◆ SELECTED EXCERPT ◆
┌────────
Philippe de Champaigne's The Dream of Saint Joseph painted around 1636
|Book||Gospel of Matthew|
|Christian Bible part||New Testament|
Matthew 1:20 is the twentieth verse of the first chapter in the Gospel of Matthew in the New Testament. Previously Joseph had found Mary to be pregnant and had considered leaving her. In this verse an angel comes to him in a dream and reassures him.
In the King James Version of the Bible the text reads:
- But while he thought on these
- things, behold, the angel of the
- LORD appeared unto him in a dream,
- saying, Joseph, thou son of David,
- fear not to take unto thee Mary thy
- wife: for that which is conceived
- in her is of the Holy Ghost.
The World English Bible translates the passage as:
- But when he thought about these
- things, behold, an angel of the
- Lord appeared to him in a dream,
- saying, "Joseph, son of David,
- don't be afraid to take to yourself
- Mary, your wife, for that which is
- conceived in her is of the Holy Spirit.
For a collection of other versions see BibleHub Matthew 1:20
This is the first of several dream sequences in Matthew. Like the others, but unlike those of the Old Testament, these dreams are very straightforward with no interpretation required.
Albright and Mann note that while the Greek word angelos is commonly translated as angel it could just as well mean a generic divine messenger. The portrayal of an angel in this verse does not match the more common version, which has them appear as men like beings in the physical world.
The angel refers to Joseph as the "son of David". This again emphasizes Jesus' legal Davidic status, the theme of the earlier genealogy.
└────────
◆ ACTIVITY ◆
Using the text on Matthew 1:20, respond to each item below.
(a) Around what year was Philippe de Champaigne's The Dream of Saint Joseph painted?
(b) Which Greek word do Albright and Mann discuss?
(c) By what title does the angel refer to Joseph?

◆ DATA ◆
┌────────
NdCuW2O8 [P-1, no. 2], mobile electrons by HSE → Seebeck coefficient at 300 K (doping 1e+18 per cm³) -600 μV/K, Seebeck coefficient at 300 K (doping 1e+19 per cm³) -402 μV/K, Seebeck coefficient at 300 K (doping 1e+20 per cm³) -209 μV/K, Seebeck coefficient at 300 K (doping 1e+21 per cm³) -62 μV/K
└────────
◆ RESULT BELOW ◆
(a) Around 1636
(b) angelos
(c) "son of David"